As I was studying the case of Image Classification for Airbnb Product Listings, I came across ResNet50. This is a brief overview of what a Resnet is.
Deep Learning Neural Networks
Above is the figure of a normal two-layer neural network. It starts with a[l] to which we apply the linear operator z[l+1] = W[l+1]a[l] + b[l], where W is weight, and b is bias. We apply an activation function, say Relu, to the above; then we get a[l+1]. We repeat the above step to a[l+1]. Andrew NG calls it the main path in his video on the same.
What is wrong with this?
Deep learning is thought of as learning of a hierarchical set of features or representations. So in the simplest sense, stacking more layers on a deep neural network should mean improved performance. In Theory, more layers learn more levels of features. The deeper, the better.Right?
Not really. The problem of vanishing/exploding gradients hampers convergence from the beginning. In the ImageNet paper, we read
"When deeper networks can start converging, degradation problem has been exposed: with the network depth increasing, accuracy gets saturated (which might be unsurprising) and then degrades rapidly. Unexpectedly, such degradation is not caused by overfitting, and adding more layers to a suitably deep model leads to higher training error, as reported in and thoroughly verified by our experiments"
In simple words, it means when you increase the number of layers, at first the error goes down, but then after a while, the error starts going back up.
Thought process to Resnets
If we are to compare a shallow neural network model and a deeper one, theoretically speaking what the deeper model should do is to copy the output of the shallow model with identity mappings. It suggests that a deeper model shouldn't produce any more error than its shallow counterpart.
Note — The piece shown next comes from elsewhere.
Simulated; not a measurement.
{"formula": "SrRhCu2", "space_group": "R3m", "property": "optical response and colour of a metal", "method": {"name": "r²SCAN", "program": "dft", "known_error": "In our tests on 21 metals, its reflectance near 633 nm missed the measured one by 4 percentage points in the median, but by 19 to 28 in copper, TiN and AuAl₂, and in an earlier test by 38 in VN."}, "notes": ["The spectrum is that of independent particles, without local fields or spin–orbit coupling. The free electrons' damping isn't calculated, but taken as 0.1 eV. The transitions between bands are smeared by 0.1 eV, and their lifetimes, which would smooth peaks and dips, are left out.", "A reflectance is a flat surface's at normal incidence, and the colour is that of its mirror reflection in daylight. They and ε are means over polarisations. The film is free-standing and has that mean ε, and the sunlight is AM1.5G. The sphere is far smaller than the wavelength, and a value for a range is a mean over photon energy. The dip is the lowest clear local minimum from 390 to 750 nm, and its place is only rough.", "r²SCAN puts the filled d bands of Cu too high, so any transitions from them begin too low, in a true metal by some tenths of an eV.", "The lowest plasmon is taken as the first energy at which ε₁ rises through zero with an ε₂ under 2, or under 5 if that zero is sharp. The strongest peak of energy loss can lie far higher."], "structure": {"cell": {"a": 4.26, "c": 15.482}, "sites": [["Sr", "3a", 0, 0, 0], ["Rh", "3a", 0, 0, 0.1876], ["Cu", "3a", 0, 0, 0.504], ["Cu", "3a", 0, 0, 0.814]], "relaxed_in": "r²SCAN", "starting_structure": "a calculated one from the Alexandria database"}, "values": {"unscreened_plasma_energy_of_free_electrons_eV": 4.53, "least_unscreened_plasma_energy_over_polarisations_eV": 2.98, "polarisation_of_plasmon_and_onset": "across c", "lowest_plasmon_eV": 6.75, "interband_onset_eV": null, "reflectance_percent": {"450 nm": 51, "550 nm": 51, "633 nm": 48, "650 nm": 47}, "permittivity_at_633_nm": {"ε1": 0.19, "ε2": 16}, "dip_in_reflectance": {"wavelength_nm": 670, "reflectance_percent": 47}, "interband_ε2": {"0.5 eV": 19, "0.75 eV": 21, "1 eV": 18, "1.25 eV": 17, "1.5 eV": 16, "2 eV": 15, "3 eV": 8.3, "5 eV": 4.1}, "colour_CIELAB": {"L*": 76, "a*": -2, "b*": -1, "C*": 2}, "sunlight_absorbed_by_an_opaque_piece_percent": 47, "daylight_through_a_10_nm_film_percent": 31, "width_of_hyperbolic_range_eV": 0.0, "absorption_of_a_small_sphere_in_water_um2_per_um3": {"400 to 700 nm": 17, "700 to 1350 nm": 6.1}, "mean_interband_ε2_from_800_to_2500_nm": 19}, "ground_state": {"method": "r²SCAN", "program": "dft", "energy_above_hull_meV_per_atom": 44, "magnetic_order": "none"}, "notes_on_the_results": {"notes": ["The free electrons' plasma energy is 4.53 eV (5.1 across c and 3.0 along c). The plasmon is given for light polarised across c, where the crystal conducts best. With the transitions between bands, the lowest plasmon lies at 6.75 eV, where that polarisation's ε₁ rises through zero and ε₂, with the free electrons' part, is 1.4. By axis, the lowest plasmons are: 6.75 eV across c and 0.81 eV along c.", "Up to 8 eV, the mean ε₂ of the transitions between bands has a local peak of 23 at 0.7 eV. For light polarised across c, the ε₂ of the transitions between bands is already over 1 at 0.3 eV, the lowest energy that is looked at, so no onset is given. A clear window, in which it stays under 1 just above the plasmon, is looked for only where the plasmon lies under 5 eV.", "At 633 nm, by axis, ε is −2.9 + 20i across c and 6.3 + 6.9i along c. Depending on the polarisation, it reflects 56% across c and 30% along c, a contrast of 27 points by the unrounded values.", "Between 0.5 and 5 eV, a small sphere of it in water absorbs with its most prominent peak at 0.73 eV, where its cross-section for each volume is 10 μm² per μm³ and ε is −3.4 + 2.9i for the polarisation that absorbs most. By 5 eV that cross-section has risen further, to 130. The sphere's plasmon needs ε₁ near −3.5 and a small ε₂.", "From 0.81 eV to 4.39 eV, ε₁ is negative for one polarisation and positive for another, and that is the widest of several such stretches. But to count as hyperbolic it has to be larger in size than ε₂ in both, and no such range is 0.05 eV wide. Within that stretch it comes nearest at 2.92 eV, where ε is −6.3 + 8.8i across c and 7.1 + 8.0i along c."]}, "run_times": {"this_property": ["r²SCAN single point with independent-particle optics (4 atoms, 700 k-points, 175-point k-mesh for the optics, 68 bands, k·p interpolation between the k-points): 37 s on 4 vCPUs (AMD EPYC)."]}}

But experiments show that our current solvers on hand are unable to find solutions that are comparably good or better than the constructed solution.
The ImageNet paper addresses the degradation problem by introducing a deep residual learning framework. Instead of hoping for layers to fit the desired mapping, it is explicitly set that these layers fit a residual mapping.
The paper hypothesized that it is easier to optimize the residual mapping than to optimize the initial, unreferenced mapping. To the extreme, if an identity mapping were optimal, it would be easier to push the residual to zero than to fit an identity mapping by a stack of nonlinear layers.
This is the basic idea behind Resnets.
A Residual block is the building block of a Resent. Let us took Residual blocks in contrast with contemporary plain networks.
Remember an earlier use of the term - main path. Well, in the residual block, a skip connection is introduced, as shown below.
Basically, a connection that enables us to add a[l] to the final activation function. This helps us to take a[l] much deeper into the neural network.
When neural networks are composed of the above said Residual blocks instead of the contemporary network, the below results were observed.
We notice that the errors don't go back up or get saturated.
You can find the original paper here
This is my understanding of Resnets. Will improve the blog when I get a better understanding. You can find an application of the same in my blog on Airbnb Listing Room Images Classification.
Authors of the Paper:
Alumni of Tsinghua University, Kaiming HE served as Lead Researcher at Microsoft Research Asia before joining as Research Scientist at Facebook AI Research in 2016.
After earning his doctorate from Xi'an Jiaotong University, Dr. Xiangyu Zhang joined MEGVII Technology where he now serves as Research Lead & Senior Researcher
Shaoqing Ren earned his doctorate from the University of Science and Technology of China. This was a Joint PhD when worked as Research Intern with Microsoft. He later went on to build a startup of his own - Momenta. He now works with NIO as VP, Autonomous Driving Algorithm.
Jian Sun received a B.S., M.S., and a Ph.D. degree from Xian Jiaotong University in 1997, 2000, and 2003, respectively. Immediately following, he joined Microsoft Research Asia and has been working in the fields of computer vision and computer graphics. After over 14 years with Microsoft, he is now working as Chief Scientist / Managing Director of Megvii Research.